Details
Description
In most JVMs there is no confusion between memory allocated for the application and memory allocated by the running of the VM itself (for example a call to malloc() within the JIT). However, in Jikes RVM, the VM and the application are both written in Java. Moreover, they currently share the same heap. It would be very desirable to improve this situation and separately allocate VM and application objects. Aside from cleaner accounting and behaving more like a production JVM, there may be opportunities for performance optimizations since the lifetimes of objects created by the JIT will typically be bounded by the invocation of a single compilation, as an example.
This project would start by identifying all transitions from the application into the VM proper and channeling all such transitions through a zero-cost "trap", which simply serves as a marker. The trap can be viewed as analogous to a kernel trap in the OS setting. The project would also involve writing a simple checking routine which would walk the stack and determine whether execution was currently within the VM or application context. The combination of these mechanisms could then be used to identify and verify all application<->VM transitions.
More thoughts:
Abstractly, we need to maintain a per-thread binary state: user/system. So at any time we should know unambiguously whether the thread is in user state or system state. Note that some code (libraries, for example) may be executed in either user or system state (other code can only ever be system or only ever user). So in general it is a dynamic property, though in some cases it may be statically determinable.

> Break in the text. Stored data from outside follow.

First-principles data

Formula; Space group; System; Theory; Remark; Result; measured
Zn₃Mg₃S₅Se; Cm; -; HSE06 hybrid DFT; -; "calculated lowest direct bandgap 3.623 eV; directionally averaged hole effective mass (harmonic mean) 0.518 m_0"; -
Al₃B₂P₄As (010); Cm; thickness t = 3.6 Å; HISS+SOC; -; calculated lowest direct bandgap 2.784 eV; -
BaSiF6; Fm-3m; (001) surface, 12.8 Å film; HISS+SOC; -; calculated lowest direct bandgap 9.452 eV; -
cadmium chloride CdCl₂; R3̄m; -; GLLB-SC; -; calculated lowest direct bandgap 6.118 eV; band gap = 6.4 eV (single crystal, near-normal-incidence reflectance)
GaSiO₃ (112̄0); P3̄1m; thickness t = 7.0 Å; WC; -; calculated lowest direct bandgap 3.190 eV; -
ScBN2; P3m1; -; HSE06 hybrid DFT; -; calculated lowest direct bandgap 3.423 eV; -
K₃F₂Br (100); Immm; thickness t = 8.5 Å; HSE06 hybrid DFT; -; calculated lowest direct bandgap 4.845 eV; -
Sr₂Sn intermetallic; Pnma; (001) surface plane, thickness t = 5.0 Å; HSEsol; -; calculated lowest direct bandgap 0.265 eV; -
ytterbium bromide YbBr₂; Pbcn; -; HSE06 hybrid DFT; doubtful; calculated lowest direct bandgap 3.064 eV; -
sodium tantalum nitride NaTaN₂; I4̄2d; (110) surface plane, thickness t = 15.0 Å; HSE06 hybrid DFT; -; calculated lowest direct bandgap 2.129 eV; -
magnesium tin antimonide MgSn₂Sb₂; Cmc2₁; (100) surface plane, thickness t = 4.7 Å; r2SCAN meta-GGA; -; calculated lowest direct bandgap 0.555 eV; -
Zn₄CdS₂Te₃; Cm; -; HISS; -; calculated lowest direct bandgap 2.220 eV; -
Task: estimate the LC-ωPBE result for Ba2CaZn3O3S3 [R3].
Answer: compression modulus 68 GPa

Task: estimate the DFT (LDA) result for La2AsTe [R-3m] (-0.5% biaxial strain in the (11-20) plane).
Answer: near-Fermi-level density of states (DOS, window half-width ≈ 0.2 eV) 0.384 states/eV per atom, mean Fermi velocity ⟨v_F⟩ 6.346 10⁵ m/s, strain energy per atom 0.606 meV atom⁻¹ and mean biaxial stress (tension positive) -0.655 GPa

Q: What does DFT (r2SCAN) give for In3Ga [Pm-3m] (at the lattice parameters of Mg3Ga)?
A: The calculated VBM–CBM gap is 0.00 eV.

Task: estimate the CAM-B3LYP result for Cd4SSe2Te [P3m1].
Answer: calculated VBM–CBM gap 3.32 eV

Task: estimate the SCAN result for MgAs2 [I4122].
Answer: E_f -0.41 eV/atom

Q: What does hybrid DFT (HSE06) give for Cu2CdSiO4 [C2/m]?
A: The calculated VBM–CBM gap is 2.08 eV.

Task: estimate the DFT (r2SCAN) result for RbMg4Sb3 [P4/mmm] (under 8 GPa).
Answer: atomic volume 25.6 A^3/atom

Task: estimate the WC result for MoVSi [P4/nmm].
Answer: near-Fermi-level density of states (DOS, window half-width ≈ 0.2 eV) 0.679 states/eV per atom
Calculated properties

At the ωB97M-V//r²SCAN+rVV10 level, the ligand transfer F* + AlCl(CH3)2 → Cl* + AlF(CH3)2, which hands Cl to a top Si atom (originally bonded to 3 O and 1 F) on α-cristobalite SiO₂(101) with an F coverage of 4.9 nm⁻² (1.63 nm² cell) (remark: r2SCAN+rVV10 missed its lab check on barriers; a higher saddle may lie on the way; the saddle covers only part of the step) shows an activation barrier (from the adsorbed state) of 0.76 eV, a transition-state energy (relative to the separated reactants) of 0.17 eV and an overall barrier (largest rise from any state to a later one, desorption included) of 0.89 eV.

According to RPBE//r²SCAN+rVV10, the reaction H2O(g) → OH* + H* (dissociative adsorption) at two neighbouring rebonded atoms at a step's foot (bare Si and bare Si) on clean Si(001)-2x1, rebonded SB-stepped (4.73 nm² cell) (remark: r2SCAN+rVV10 missed its lab check on barriers; the steps were kept buckled, though a level form with spins is lower in some methods) has an activation barrier (from the adsorbed state) of 0.16 eV and a transition-state energy (relative to the separated reactants) of -0.31 eV.

At the r²SCAN+rVV10 level, the reaction O-H* + HfCp(OMe)3 → O-Hf(C5H5)(OMe)2* + MeOH (HfCp(OMe)3 = (cyclopentadienyl)trimethoxohafnium) on amorphous HfO₂ surface bearing 6.7 OH groups per nm² (1.19 nm² cell) (remark: this method missed its lab check on barriers; one patch of a glass that a learned potential made) shows an activation barrier (from the adsorbed state) of 0.91 eV and a transition-state energy (relative to the separated reactants) of -2.00 eV.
DFT results

A neutral hydrogen interstitial in orthorhombic SrMg<sub>2</sub>Pd (Cmcm) (32-atom cell) was studied in BEEF-vdW, where its average DOS within approximately ±0.4 eV of the Fermi level equals 0.528 states/eV per atom.
monoclinic HfZrSn<sub>2</sub>S<sub>8</sub> (C2/m) was studied in DFT (r2SCAN), where its mass density equals 4.462 g/cc, its mean nearest-neighbour (NN) spacing equals 2.552 Å, its unit-cell edge length a equals 12.80 Å, its unit-cell parameter b equals 7.343 Å, its c equals 7.339 Å and its interaxial angle β in the conventional cell equals 124.5 °.
Within DFT (r2SCAN), tetragonal LaBi<sub>3</sub>(100) surface (I4/mmm) (7.1 Å film) is found to have an E<sub>vac</sub> − E<sub>F</sub> of 3.91 eV.
orthorhombic GaO(010) surface (Immm) (4.0 Å film) was studied in HISS (remark: doubtful: it includes the strain energy of another functional's geometry), where its specific surface energy equals 0.44 J/m2.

If we had such a thing working (and we were not concerned about performance), then allocation could easily be made conditional on that state, so allocation would dynamically go to the appropriate heap
When thinking about this, I like to draw an analogy with system mode in an OS, as above.
A number of questions then need to be answered:
1. What is the definition of user or system mode? Without this it is hard to draw the boundaries between them
Some thoughts:
a) The execution of any org.jikesrvm or org.mmtk code probably should be in system mode. One could then construct some rules which covered transitions into and out of libraries etc. Such a rule would require the creation of new packages, such as org.mmtk.helper (for example), to contain helper code which is executed by the user, in user mode, on behalf of the system (eg allocation and write barrier fast paths). That code would "trap out" to system mode on the occasions when it needed to go slow path. (See RVM-415).
b) The user heap should never contain pointers into the system heap: this is a property that any definition of the modes should presumably uphold.
2. How do we get this to work correctly? In another setting, Martin Hirzel suggested that one could write a simple function which inspected a call chain and determined whether it was currently in system or user. If one had such a function (which could be trivial if one used 1a) above), then one could call this function very regularly (every method entry?) and assert that the thread was in fact in the correct mode. Of course this would be expensive, but it could be a good way to ensure correctness.
3. How do we get this to work efficiently? Not necessarily hard, and plenty of opportunities for some fairly straightforward optimizations. However the focus should be on correctness first.